AFCA proposes lower cost funding model

AFCA funding model

AFCA has released a new user-pays funding model which will move the cost burden onto those members who generate the most complaints.

Many small-scale financial advice firms will fare better under a new proposed user-pays funding model that has been released for industry consultation by the Australian Financial Complaints Authority (AFCA).

Under the new model, AFCA stated about 90 per cent of members would either see a reduction in costs or no further increases while the remaining 10 per cent, typically large institutions, would see increased costs that reflected their usage of the service and addressed their cross-subsidisation by smaller members.

In terms of advice-related businesses, which are bundled with investment firms for AFCA reporting purposes, the authority stated that 16 per cent of firms will see a decrease in total annual fees, 78 per cent will see no change, 6 per cent will see an increase due to higher relative complaint volumes and 98 per cent will only pay the annual registration fee.

AFCA chief executive and chief ombudsman David Locke said the proposed model was fair, transparent and equitable and supported by strong data and modelling based on a study of AFCA’s funding by PwC Australia.

“We have listened to what you have told us over the past few years and this has been used to design a model that rewards good performance and early resolution, and apportions fees fairly based on use of AFCA’s services,” he said.

To further support small members, the model will incorporate a single registration fee; a simplified complaints fee structure with five free complaints per year; the removal of the superannuation levy and bringing super funds under the same fee structure as other AFCA members.

As a result of these changes, AFCA stated the annual registration fee for 95 per cent for licensed financial firm members of the AFCA external dispute resolution scheme has been reduced to an estimated $376 for the coming year,

AFCA has encouraged firms and industry groups to provide feedback before the consultation period ends on 22 April 22  after which the model will be put to AFCAs independent board in May, and any changes would take effect from 1 July 2022.

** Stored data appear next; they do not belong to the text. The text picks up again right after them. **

Relaxed structures: Fd-3m Si(110) on R3c BiAlO3(11-20)

2 cells of Si(110) on 1 of BiAlO3(11-20), with [001] along [1-10-1]; the film is strained by −0.5% and −1.5% in the plane and +0.7% along its normal. The learned potential PET-MAD placed the film on the substrate, for up to three pairs of terminations. DFT then relaxed up to 6 Å on each side of the interface, with the rest of the substrate held and the rest of the film rigid, and the same atoms of each slab alone.

The interface (Al14Bi14H4O42Si48), relaxed in r2SCAN+rVV10:
122
Lattice="5.3878 0 0 0.0728 7.5934 0 0 0 56" pbc="T T F"
O 2.088 2.393 6.754
O 1.519 5.845 6.935
Bi 0.89 3.89 7.543
O 3.318 0.109 7.609
Bi 0.171 0.002 7.992
Al 3.016 1.836 8.139
Al 2.897 6.042 8.189
O 2.832 4.226 8.455
O 4.528 1.928 9.133
O 4.516 6.167 9.257
O 1.822 1.906 9.507
O 1.698 6.447 9.463
O 0.555 4.067 10.451
Al 0.255 2.152 10.624
Al 0.34 5.932 10.707
Bi 2.764 3.925 10.756
Bi 2.682 0.223 10.892
O 0.401 0.295 11.059
O 1.914 5.855 11.947
O 4.4 2.397 11.999
O 1.726 2.326 12.099
O 4.619 5.865 12.226
O 3.153 0.262 13.2
Bi 0.063 0.044 13.414
Al 3.023 2.116 13.414
Bi 0.099 3.841 13.414
Al 3.06 5.913 13.414
O 3.189 4.058 13.628
O 4.582 2.068 14.603
O 1.712 6.168 14.688
O 4.406 6.168 14.817
O 1.888 2.068 14.901
O 0.495 4.058 15.876
Bi 2.757 0.044 16.09
Al 0.329 2.116 16.09
Bi 2.793 3.841 16.09
Al 0.366 5.913 16.09
O 0.459 0.262 16.304
O 1.925 5.865 17.279
O 4.37 2.372 17.363
O 1.676 2.372 17.492
O 4.619 5.865 17.577
O 3.153 0.262 18.552
Bi 0.063 0.044 18.766
Al 3.023 2.116 18.766
Bi 0.099 3.841 18.766
Al 3.06 5.913 18.766
O 3.189 4.058 18.98
O 1.662 6.127 19.957
O 1.748 2.109 20.093
O 4.467 2.117 20.095
O 4.381 6.12 20.218
Bi 2.712 0.19 21.344
Bi 2.76 3.941 21.336
O 0.5 4.063 21.32
O 0.459 0.255 21.525
Al 0.362 2.114 21.48
Al 0.379 5.958 21.475
O 1.944 2.192 22.549
O 2.031 5.916 22.462
O 4.79 2.154 23.196
O 4.86 5.916 23.224
O 3.286 0.234 23.847
Al 3.062 2.143 23.897
O 3.338 4.042 23.938
Al 3.102 5.915 23.87
Bi 0.201 0.223 24.326
Bi 0.238 4.013 24.376
O 2.012 2.128 25.381
O 2.042 5.958 25.356
Si 4.24 0.22 26.798
Si 2.873 2.125 26.816
Si 4.268 4.021 26.816
Si 2.902 5.934 26.795
Si 0.157 0.234 28.738
Si 1.53 2.125 28.737
Si 0.194 4.034 28.747
Si 1.57 5.923 28.729
Si 4.213 0.226 30.668
Si 2.873 2.132 30.664
Si 4.248 4.024 30.672
Si 2.909 5.93 30.662
Si 0.16 0.234 32.598
Si 1.537 2.126 32.598
Si 0.197 4.031 32.598
Si 1.574 5.923 32.598
Si 4.213 0.228 34.531
Si 2.872 2.133 34.531
Si 4.25 4.024 34.531
Si 2.909 5.929 34.531
Si 0.16 0.234 36.464
Si 1.537 2.126 36.463
Si 0.197 4.031 36.464
Si 1.574 5.923 36.463
Si 4.213 0.228 38.396
Si 2.872 2.133 38.396
Si 4.25 4.024 38.396
Si 2.909 5.929 38.396
Si 0.16 0.234 40.329
Si 1.537 2.126 40.329
Si 0.197 4.031 40.329
Si 1.574 5.923 40.329
Si 4.213 0.228 42.261
Si 2.872 2.133 42.262
Si 4.25 4.024 42.261
Si 2.909 5.929 42.262
Si 0.162 0.239 44.186
Si 1.535 2.13 44.186
Si 0.198 4.036 44.186
Si 1.571 5.927 44.186
Si 4.213 0.234 46.111
Si 2.871 2.139 46.111
Si 4.249 4.031 46.111
Si 2.908 5.936 46.111
Si 0.167 0.247 48.028
Si 1.528 2.136 48.028
Si 0.203 4.043 48.028
Si 1.564 5.933 48.028
H 4.67 0.261 49.232
H 2.412 2.124 49.232
H 4.706 4.057 49.232
H 2.449 5.921 49.232

The strained slab of Fd-3m Si(110) alone (H4Si48), relaxed in r2SCAN+rVV10:
52
Lattice="5.3878 0 0 0.0728 7.5934 0 0 0 35.84" pbc="T T F"
Si 2.667 2.163 6.578
Si 2.703 5.959 6.578
Si 3.792 0.259 7.295
Si 3.828 4.056 7.295
Si 1.56 2.122 8.694
Si 1.596 5.919 8.694
Si 0.184 0.235 8.764
Si 0.22 4.032 8.764
Si 4.205 0.227 10.7
Si 2.854 2.133 10.668
Si 4.241 4.024 10.7
Si 2.89 5.93 10.668
Si 0.165 0.232 12.624
Si 1.542 2.123 12.624
Si 0.201 4.028 12.624
Si 1.578 5.92 12.624
Si 4.218 0.225 14.557
Si 2.877 2.13 14.557
Si 4.254 4.022 14.557
Si 2.913 5.927 14.557
Si 0.165 0.232 16.49
Si 1.542 2.123 16.489
Si 0.201 4.028 16.49
Si 1.578 5.92 16.489
Si 4.218 0.225 18.422
Si 2.877 2.13 18.422
Si 4.254 4.022 18.422
Si 2.913 5.927 18.422
Si 0.165 0.232 20.355
Si 1.542 2.123 20.355
Si 0.201 4.028 20.355
Si 1.578 5.92 20.355
Si 4.218 0.225 22.288
Si 2.877 2.13 22.288
Si 4.254 4.022 22.288
Si 2.913 5.927 22.288
Si 0.166 0.237 24.212
Si 1.54 2.128 24.212
Si 0.202 4.033 24.212
Si 1.576 5.924 24.212
Si 4.217 0.231 26.137
Si 2.876 2.137 26.137
Si 4.253 4.028 26.137
Si 2.912 5.933 26.137
Si 0.171 0.244 28.054
Si 1.532 2.133 28.054
Si 0.208 4.041 28.054
Si 1.568 5.93 28.054
H 4.674 0.258 29.258
H 2.417 2.122 29.258
H 4.711 4.055 29.258
H 2.453 5.918 29.258

The interface (Al14Bi14H4O42Si48), relaxed in r2SCAN+rVV10:
122
Lattice="5.3878 0 0 0.0728 7.5934 0 0 0 56" pbc="T T F"
O 4.176 2.322 6.763
O 4.414 5.783 6.927
Bi 5.238 3.905 7.66
Bi 5.234 0.099 7.838
O 3.051 0.223 7.826
Al 3.12 2.039 8.226
Al 3.126 5.962 8.265
O 3.176 4.07 8.371
O 4.565 1.868 9.304
O 1.669 6.189 9.283
O 1.837 2.037 9.48
O 4.433 6.305 9.49
O 0.485 4.061 10.492
Al 0.309 2.127 10.701
Al 0.368 5.93 10.706
Bi 2.72 0.138 10.794
Bi 2.724 3.9 10.79
O 0.496 0.266 11.038
O 1.932 5.84 11.913
O 4.388 2.368 12.024
O 1.702 2.361 12.11
O 4.619 5.865 12.22
O 3.153 0.262 13.194
Bi 0.063 0.044 13.409
Al 3.023 2.116 13.409
Bi 0.099 3.841 13.409
Al 3.06 5.913 13.409
O 3.189 4.058 13.622
O 4.582 2.068 14.597
O 1.712 6.168 14.682
O 4.406 6.168 14.811
O 1.888 2.068 14.896
O 0.495 4.058 15.87
Bi 2.757 0.044 16.084
Al 0.329 2.116 16.084
Bi 2.793 3.841 16.084
Al 0.366 5.913 16.084
O 0.459 0.262 16.298
O 1.925 5.865 17.273
O 4.37 2.372 17.357
O 1.676 2.372 17.487
O 4.619 5.865 17.571
O 3.153 0.262 18.546
Bi 0.063 0.044 18.76
Al 3.023 2.116 18.76
Bi 0.099 3.841 18.76
Al 3.06 5.913 18.76
O 3.189 4.058 18.974
O 4.599 2.059 19.886
O 4.506 6.132 20.027
O 1.821 5.997 20.218
O 1.873 2.137 20.304
Bi 2.76 4.01 21.308
Bi 2.799 0.187 21.413
O 0.429 4.039 21.37
O 0.481 0.248 21.539
Al 0.192 2.111 21.503
Al 0.208 5.951 21.517
O 3.987 2.147 22.432
O 4.046 5.94 22.499
O 1.16 2.173 23.272
O 1.213 5.906 23.26
O 2.627 0.239 23.803
Al 2.945 2.159 23.856
O 2.687 4.025 23.913
Al 2.978 5.89 23.881
Bi 0.338 0.249 24.324
Bi 0.371 4.047 24.385
O 3.965 2.096 25.357
O 3.997 5.949 25.376
Si 1.695 0.246 26.793
Si 3.106 2.123 26.798
Si 1.75 4.04 26.813
Si 3.137 5.941 26.814
Si 0.398 0.232 28.736
Si 4.448 2.137 28.726
Si 0.437 4.026 28.743
Si 4.487 5.934 28.732
Si 1.733 0.239 30.664
Si 3.109 2.129 30.657
Si 1.77 4.034 30.669
Si 3.145 5.926 30.66
Si 0.398 0.23 32.593
Si 4.445 2.135 32.594
Si 0.434 4.026 32.593
Si 4.481 5.931 32.594
Si 1.733 0.236 34.527
Si 3.11 2.128 34.526
Si 1.769 4.033 34.527
Si 3.147 5.925 34.526
Si 0.398 0.23 36.459
Si 4.445 2.135 36.459
Si 0.434 4.026 36.459
Si 4.481 5.931 36.459
Si 1.733 0.236 38.392
Si 3.11 2.128 38.392
Si 1.769 4.033 38.392
Si 3.147 5.925 38.392
Si 0.398 0.23 40.324
Si 4.445 2.135 40.325
Si 0.434 4.026 40.324
Si 4.481 5.931 40.325
Si 1.733 0.236 42.257
Si 3.11 2.128 42.257
Si 1.769 4.033 42.257
Si 3.147 5.925 42.257
Si 0.396 0.234 44.181
Si 4.446 2.139 44.181
Si 0.432 4.031 44.181
Si 4.483 5.936 44.181
Si 1.732 0.243 46.107
Si 3.11 2.134 46.107
Si 1.768 4.04 46.107
Si 3.146 5.931 46.107
Si 0.388 0.239 48.023
Si 4.452 2.147 48.023
Si 0.425 4.036 48.023
Si 4.488 5.944 48.023
H 1.273 0.228 49.227
H 3.567 2.161 49.228
H 1.309 4.025 49.227
H 3.603 5.958 49.228

The interface (Al14Bi14H4O42Si48), relaxed in r2SCAN+rVV10:
122
Lattice="5.3878 0 0 0.0728 7.5934 0 0 0 56" pbc="T T F"
O 4.513 5.861 6.737
O 1.227 2.212 6.893
Bi 5.332 0.047 7.639
O 3.182 0.384 7.609
Al 2.711 2.104 7.931
Bi 0.197 3.829 7.857
O 3.005 3.985 7.952
Al 3.206 5.832 7.978
O 4.566 2.132 8.972
O 1.723 6.189 9.018
O 4.385 6.183 9.336
O 1.884 2.035 9.518
O 0.515 4.073 10.285
Bi 2.764 0.033 10.531
Al 0.294 2.102 10.522
Al 0.363 5.932 10.534
Bi 2.787 3.825 10.602
O 0.445 0.254 10.781
O 1.926 5.852 11.712
O 4.35 2.374 11.801
O 1.647 2.416 11.999
O 4.619 5.865 12.038
O 3.153 0.262 13.012
Bi 0.063 0.044 13.226
Al 3.023 2.116 13.226
Bi 0.099 3.841 13.226
Al 3.06 5.913 13.226
O 3.189 4.058 13.44
O 4.582 2.068 14.415
O 1.712 6.168 14.499
O 4.406 6.168 14.629
O 1.888 2.068 14.713
O 0.495 4.058 15.688
Bi 2.757 0.044 15.902
Al 0.329 2.116 15.902
Bi 2.793 3.841 15.902
Al 0.366 5.913 15.902
O 0.459 0.262 16.116
O 1.925 5.865 17.091
O 4.37 2.372 17.175
O 1.676 2.372 17.305
O 4.619 5.865 17.389
O 3.153 0.262 18.364
Bi 0.063 0.044 18.578
Al 3.023 2.116 18.578
Bi 0.099 3.841 18.578
Al 3.06 5.913 18.578
O 3.189 4.058 18.792
O 4.575 2.074 19.794
O 1.704 6.197 19.827
O 1.863 2.03 20.026
O 4.412 6.152 19.998
O 0.544 4.044 21.055
Bi 2.743 0.134 21.165
Al 0.368 2.159 21.255
Bi 2.757 3.896 21.34
Al 0.345 5.884 21.29
O 0.477 0.249 21.457
O 1.917 5.895 22.356
O 4.564 2.112 22.619
O 1.846 2.203 22.584
O 4.639 5.976 22.828
Bi 0.031 0.266 23.668
O 3.191 0.226 23.847
Al 3.221 2.246 23.777
Al 3.006 5.882 23.762
O 3.093 4.064 23.94
Bi 0.383 4.078 25.072
O 1.796 6.174 25.234
O 4.333 1.963 25.319
Si 2.547 6.767 26.634
Si 3.538 1.374 26.695
Si 2.2 3.256 26.992
Si 3.915 4.905 26.975
Si 4.988 1.209 28.644
Si 1.122 6.925 28.623
Si 0.977 3.103 28.927
Si 5.12 5.05 28.923
Si 3.744 1.187 30.675
Si 2.363 6.958 30.664
Si 2.403 3.093 30.756
Si 3.703 5.054 30.759
Si 5.043 1.228 32.648
Si 1.032 3.12 32.648
Si 5.079 5.025 32.648
Si 1.069 6.917 32.648
Si 3.708 1.222 34.581
Si 2.367 3.127 34.581
Si 3.745 5.018 34.581
Si 2.404 6.923 34.581
Si 5.043 1.228 36.514
Si 1.032 3.12 36.513
Si 5.079 5.025 36.514
Si 1.069 6.917 36.513
Si 3.708 1.222 38.446
Si 2.367 3.127 38.446
Si 3.745 5.018 38.446
Si 2.404 6.923 38.446
Si 5.043 1.228 40.379
Si 1.032 3.12 40.379
Si 5.079 5.025 40.379
Si 1.069 6.917 40.379
Si 3.708 1.222 42.312
Si 2.367 3.127 42.312
Si 3.745 5.018 42.312
Si 2.404 6.923 42.312
Si 5.044 1.233 44.236
Si 1.03 3.124 44.236
Si 5.081 5.03 44.236
Si 1.066 6.921 44.236
Si 3.708 1.228 46.161
Si 2.366 3.133 46.161
Si 3.744 5.025 46.161
Si 2.403 6.93 46.161
Si 5.05 1.241 48.078
Si 1.022 3.13 48.078
Si 5.086 5.038 48.078
Si 1.059 6.926 48.078
H 4.165 1.255 49.282
H 1.907 3.118 49.282
H 4.201 5.051 49.282
H 1.943 6.915 49.282

Relaxed structures: P63/mmc MoS2(0001) on P2/c GdTaO4(001)

10 cells of MoS2(0001) on 3 of GdTaO4(001), with [1-100] along [010]; the film is strained by −0.7% and −2.8% in the plane and +1.5% along its normal. The learned potential PET-MAD placed the film on the substrate, for up to three pairs of terminations. DFT then relaxed up to 6 Å on each side of the interface, with the rest of the substrate held and the rest of the film rigid, and the same atoms of each slab alone.

The interface (21 Gd, 40 Mo, 84 O, 80 S and 21 Ta atoms), relaxed in r2SCAN+rVV10:
246
Lattice="0 5.4617 0 -15.4229 0 0 0 0 56" pbc="T T F"
O -15.173 2.74 6.874
O -10.032 2.74 6.874
O -4.891 2.74 6.874
O -12.047 5.14 7.057
O -6.906 5.14 7.057
O -1.765 5.14 7.057
Ta -10.941 3.945 7.921
Ta -5.8 3.945 7.921
Ta -0.659 3.945 7.921
Gd -13.541 1.294 7.973
Gd -8.4 1.294 7.973
Gd -3.26 1.294 7.973
O -14.756 5.08 8.67
O -9.615 5.08 8.67
O -4.474 5.08 8.67
O -12.261 2.975 9.011
O -7.12 2.975 9.011
O -1.979 2.975 9.011
O -14.933 2.45 9.477
O -9.792 2.45 9.477
O -4.651 2.45 9.477
O -12.327 0.409 9.741
O -7.186 0.409 9.741
O -2.045 0.409 9.741
Ta -11.141 1.624 10.565
Ta -6 1.624 10.565
Ta -0.859 1.624 10.565
Gd -13.729 4.163 10.555
Gd -8.588 4.163 10.555
Gd -3.448 4.163 10.555
O -15.132 0.396 11.364
O -9.991 0.396 11.364
O -4.85 0.396 11.364
O -12.494 2.407 11.78
O -7.353 2.407 11.78
O -2.212 2.407 11.78
O -15.253 3.023 11.983
O -10.112 3.023 11.983
O -4.971 3.023 11.983
O -12.641 5.005 12.406
O -7.5 5.005 12.406
O -2.359 5.005 12.406
Gd -14.03 1.283 13.188
Gd -8.889 1.283 13.188
Gd -3.748 1.283 13.188
Ta -11.46 3.785 13.188
Ta -6.319 3.785 13.188
Ta -1.178 3.785 13.188
O -15.419 5.005 13.971
O -10.278 5.005 13.971
O -5.137 5.005 13.971
O -12.794 3.068 14.466
O -7.653 3.068 14.466
O -2.512 3.068 14.466
O -10.435 2.394 14.556
O -5.294 2.394 14.556
O -0.153 2.394 14.556
O -12.951 0.457 15.051
O -7.81 0.457 15.051
O -2.669 0.457 15.051
Ta -11.769 1.676 15.833
Ta -6.628 1.676 15.833
Ta -1.487 1.676 15.833
Gd -14.34 4.179 15.833
Gd -9.199 4.179 15.833
Gd -4.058 4.179 15.833
O -10.588 0.457 16.616
O -5.447 0.457 16.616
O -0.306 0.457 16.616
O -13.103 2.394 17.111
O -7.962 2.394 17.111
O -2.821 2.394 17.111
O -10.745 3.068 17.2
O -5.604 3.068 17.2
O -0.463 3.068 17.2
O -13.26 5.005 17.695
O -8.119 5.005 17.695
O -2.978 5.005 17.695
Gd -14.649 1.283 18.478
Gd -9.508 1.283 18.478
Gd -4.367 1.283 18.478
Ta -12.079 3.785 18.478
Ta -6.938 3.785 18.478
Ta -1.797 3.785 18.478
O -10.897 5.005 19.261
O -5.756 5.005 19.261
O -0.615 5.005 19.261
O -13.417 3.035 19.698
O -8.276 3.035 19.699
O -3.136 3.038 19.699
O -11.042 2.408 19.902
O -5.902 2.406 19.899
O -0.762 2.406 19.902
O -13.534 0.411 20.33
O -8.394 0.408 20.332
O -3.255 0.414 20.328
Ta -12.389 1.643 21.126
Ta -7.251 1.644 21.124
Ta -2.111 1.645 21.127
Gd -14.954 4.169 21.133
Gd -9.814 4.169 21.137
Gd -4.673 4.173 21.131
O -11.237 0.413 21.975
O -6.104 0.412 21.984
O -0.963 0.409 21.974
O -13.722 2.479 22.229
O -8.585 2.474 22.227
O -3.445 2.482 22.23
O -6.118 2.98 22.646
O -11.257 2.983 22.662
O -0.978 2.979 22.656
O -13.942 5.093 23.044
O -3.651 5.115 23.035
O -8.797 5.086 23.063
Ta -12.6 3.941 23.731
Ta -7.45 3.928 23.736
Ta -2.311 3.959 23.722
Gd -15.153 1.305 23.81
Gd -10.009 1.3 23.816
Gd -4.878 1.307 23.803
O -11.507 5.124 24.626
O -6.328 5.073 24.639
O -1.196 5.117 24.622
O -13.435 2.72 24.807
O -8.273 2.687 24.8
O -3.171 2.769 24.805
S -12.545 1.304 27.405
S -9.483 1.299 27.382
S -6.372 1.319 27.391
S -3.305 1.292 27.401
S -0.209 1.313 27.381
S -11.008 4.021 27.4
S -7.924 4.049 27.408
S -4.834 4.032 27.397
S -1.764 4.025 27.409
S -14.093 4.051 27.407
Mo -14.092 0.393 28.973
Mo -11.012 0.379 28.971
Mo -7.924 0.394 28.961
Mo -4.842 0.383 28.975
Mo -1.756 0.383 28.963
Mo -12.552 3.119 28.974
Mo -9.466 3.12 28.968
Mo -6.381 3.127 28.971
Mo -3.3 3.113 28.975
Mo -0.213 3.125 28.971
S -12.55 1.304 30.548
S -9.466 1.304 30.537
S -6.386 1.31 30.54
S -3.296 1.296 30.544
S -0.217 1.308 30.538
S -14.095 4.041 30.548
S -11.007 4.031 30.548
S -7.926 4.046 30.542
S -1.757 4.037 30.546
S -4.841 4.034 30.55
S -14.094 0.379 33.663
S -11.009 0.379 33.663
S -7.925 0.379 33.663
S -4.84 0.379 33.663
S -1.756 0.379 33.663
S -12.552 3.11 33.663
S -9.467 3.11 33.663
S -6.383 3.11 33.663
S -3.298 3.11 33.663
S -0.213 3.11 33.663
Mo -12.552 1.294 35.234
Mo -9.467 1.294 35.234
Mo -6.383 1.294 35.234
Mo -3.298 1.294 35.234
Mo -0.213 1.294 35.234
Mo -14.094 4.025 35.234
Mo -11.009 4.025 35.234
Mo -7.925 4.025 35.234
Mo -4.84 4.025 35.234
Mo -1.756 4.025 35.234
S -14.094 0.378 36.807
S -11.009 0.378 36.807
S -7.925 0.378 36.807
S -4.84 0.378 36.807
S -1.756 0.378 36.807
S -12.552 3.109 36.807
S -9.467 3.109 36.807
S -6.382 3.109 36.807
S -3.298 3.109 36.807
S -0.213 3.109 36.807
S -12.55 1.291 39.951
S -9.466 1.291 39.951
S -6.381 1.291 39.951
S -3.296 1.291 39.951
S -0.212 1.291 39.951
S -14.092 4.021 39.951
S -11.008 4.021 39.951
S -7.923 4.021 39.951
S -4.839 4.021 39.951
S -1.754 4.021 39.951
Mo -14.093 0.374 41.522
Mo -11.008 0.374 41.522
Mo -7.923 0.374 41.522
Mo -4.839 0.374 41.522
Mo -1.754 0.374 41.522
Mo -12.55 3.105 41.522
Mo -9.466 3.105 41.522
Mo -6.381 3.105 41.522
Mo -3.297 3.105 41.522
Mo -0.212 3.105 41.522
S -12.55 1.29 43.094
S -9.466 1.29 43.094
S -6.381 1.29 43.094
S -3.296 1.29 43.094
S -0.212 1.29 43.094
S -14.092 4.021 43.094
S -11.008 4.021 43.094
S -7.923 4.021 43.094
S -4.839 4.021 43.094
S -1.754 4.021 43.094
S -14.101 0.377 46.141
S -11.016 0.377 46.141
S -7.932 0.377 46.141
S -4.847 0.377 46.141
S -1.763 0.377 46.141
S -12.559 3.108 46.141
S -9.474 3.108 46.141
S -6.39 3.108 46.141
S -3.305 3.108 46.141
S -0.22 3.108 46.141
Mo -12.559 1.292 47.712
Mo -9.474 1.292 47.712
Mo -6.39 1.292 47.712
Mo -3.305 1.292 47.712
Mo -0.221 1.292 47.712
Mo -14.101 4.023 47.712
Mo -11.017 4.023 47.712
Mo -7.932 4.023 47.712
Mo -4.848 4.023 47.712
Mo -1.763 4.023 47.712
S -14.1 0.378 49.283
S -11.015 0.378 49.283
S -7.931 0.378 49.283
S -4.846 0.378 49.283
S -1.762 0.378 49.283
S -12.558 3.109 49.283
S -9.473 3.109 49.283
S -6.388 3.109 49.283
S -3.304 3.109 49.283
S -0.219 3.109 49.283

The strained slab of P63/mmc MoS2(0001) alone (40 Mo and 80 S atoms), relaxed in r2SCAN+rVV10:
120
Lattice="0 5.4617 0 -15.4229 0 0 0 0 35.84" pbc="T T F"
S -12.552 1.337 7.015
S -9.468 1.336 7.015
S -6.383 1.336 7.015
S -3.298 1.337 7.014
S -0.213 1.337 7.015
S -14.094 4.068 7.015
S -11.01 4.067 7.015
S -7.925 4.067 7.015
S -4.84 4.067 7.015
S -1.755 4.068 7.015
Mo -14.095 0.42 8.585
Mo -11.01 0.419 8.585
Mo -7.926 0.419 8.585
Mo -4.841 0.419 8.585
Mo -1.756 0.419 8.585
Mo -12.553 3.15 8.586
Mo -9.468 3.151 8.586
Mo -6.383 3.15 8.585
Mo -3.299 3.15 8.585
Mo -0.214 3.151 8.585
S -12.552 1.338 10.156
S -9.467 1.338 10.156
S -6.382 1.337 10.156
S -3.298 1.337 10.157
S -0.213 1.339 10.156
S -14.095 4.069 10.156
S -11.01 4.07 10.157
S -7.925 4.069 10.156
S -4.84 4.069 10.156
S -1.756 4.069 10.156
S -14.098 0.42 13.205
S -11.014 0.42 13.205
S -7.929 0.42 13.205
S -4.845 0.42 13.205
S -1.76 0.42 13.205
S -12.556 3.151 13.205
S -9.471 3.151 13.205
S -6.387 3.151 13.205
S -3.302 3.151 13.205
S -0.218 3.151 13.205
Mo -12.556 1.336 14.777
Mo -9.471 1.336 14.777
Mo -6.387 1.336 14.777
Mo -3.302 1.336 14.777
Mo -0.218 1.336 14.777
Mo -14.098 4.066 14.777
Mo -11.014 4.066 14.777
Mo -7.929 4.066 14.777
Mo -4.845 4.066 14.777
Mo -1.76 4.066 14.777
S -14.098 0.42 16.349
S -11.014 0.42 16.349
S -7.929 0.42 16.349
S -4.844 0.42 16.349
S -1.76 0.42 16.349
S -12.556 3.151 16.349
S -9.471 3.151 16.349
S -6.387 3.151 16.349
S -3.302 3.151 16.349
S -0.217 3.151 16.349
S -12.554 1.332 19.493
S -9.47 1.332 19.493
S -6.385 1.332 19.493
S -3.301 1.332 19.493
S -0.216 1.332 19.493
S -14.097 4.063 19.493
S -11.012 4.063 19.493
S -7.927 4.063 19.493
S -4.843 4.063 19.493
S -1.758 4.063 19.493
Mo -14.097 0.416 21.065
Mo -11.012 0.416 21.065
Mo -7.928 0.416 21.065
Mo -4.843 0.416 21.065
Mo -1.759 0.416 21.065
Mo -12.555 3.147 21.065
Mo -9.47 3.147 21.065
Mo -6.385 3.147 21.065
Mo -3.301 3.147 21.065
Mo -0.216 3.147 21.065
S -12.554 1.332 22.636
S -9.47 1.332 22.636
S -6.385 1.332 22.636
S -3.3 1.332 22.636
S -0.216 1.332 22.636
S -14.097 4.062 22.636
S -11.012 4.062 22.636
S -7.927 4.062 22.636
S -4.843 4.062 22.636
S -1.758 4.062 22.636
S -14.105 0.419 25.684
S -11.021 0.419 25.684
S -7.936 0.419 25.684
S -4.851 0.419 25.684
S -1.767 0.419 25.684
S -12.563 3.15 25.684
S -9.478 3.15 25.684
S -6.394 3.15 25.684
S -3.309 3.15 25.684
S -0.225 3.15 25.684
Mo -12.563 1.334 27.255
Mo -9.479 1.334 27.255
Mo -6.394 1.334 27.255
Mo -3.309 1.334 27.255
Mo -0.225 1.334 27.255
Mo -14.105 4.065 27.255
Mo -11.021 4.065 27.255
Mo -7.936 4.065 27.255
Mo -4.852 4.065 27.255
Mo -1.767 4.065 27.255
S -14.104 0.419 28.826
S -11.02 0.419 28.826
S -7.935 0.419 28.826
S -4.85 0.419 28.826
S -1.766 0.419 28.826
S -12.562 3.15 28.826
S -9.477 3.15 28.826
S -6.393 3.15 28.826
S -3.308 3.15 28.826
S -0.224 3.15 28.826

The Financial Planning Association of Australia (FPA) welcomed the changes that would provide cost relief to a large proportion of its members.

“The FPA has been a strong advocate for simplifying the AFCA fee structure for financial planners and we welcome these proposed changes,” FPA chief executive Sarah Abood said.

“The existing complex tiered annual membership pricing will be reduced to a flat $375. The complicated case fees model with 17 fee categories will be simplified into seven fee categories – and all at lower prices than currently charged.

“Importantly, AFCA will not charge member firms for the first five cases which go through their processes irrespective of which stage of the AFCA process the cases finish at.

“In the financial planning and investment sector, only 4 per cent of firms go above five cases in a year and the FPA understands they are mainly in the investment area or impact very large advice licensees. Therefore members are very unlikely to pay more than the annual membership fee going forward in AFCA fees. This is a good outcome for FPA members.”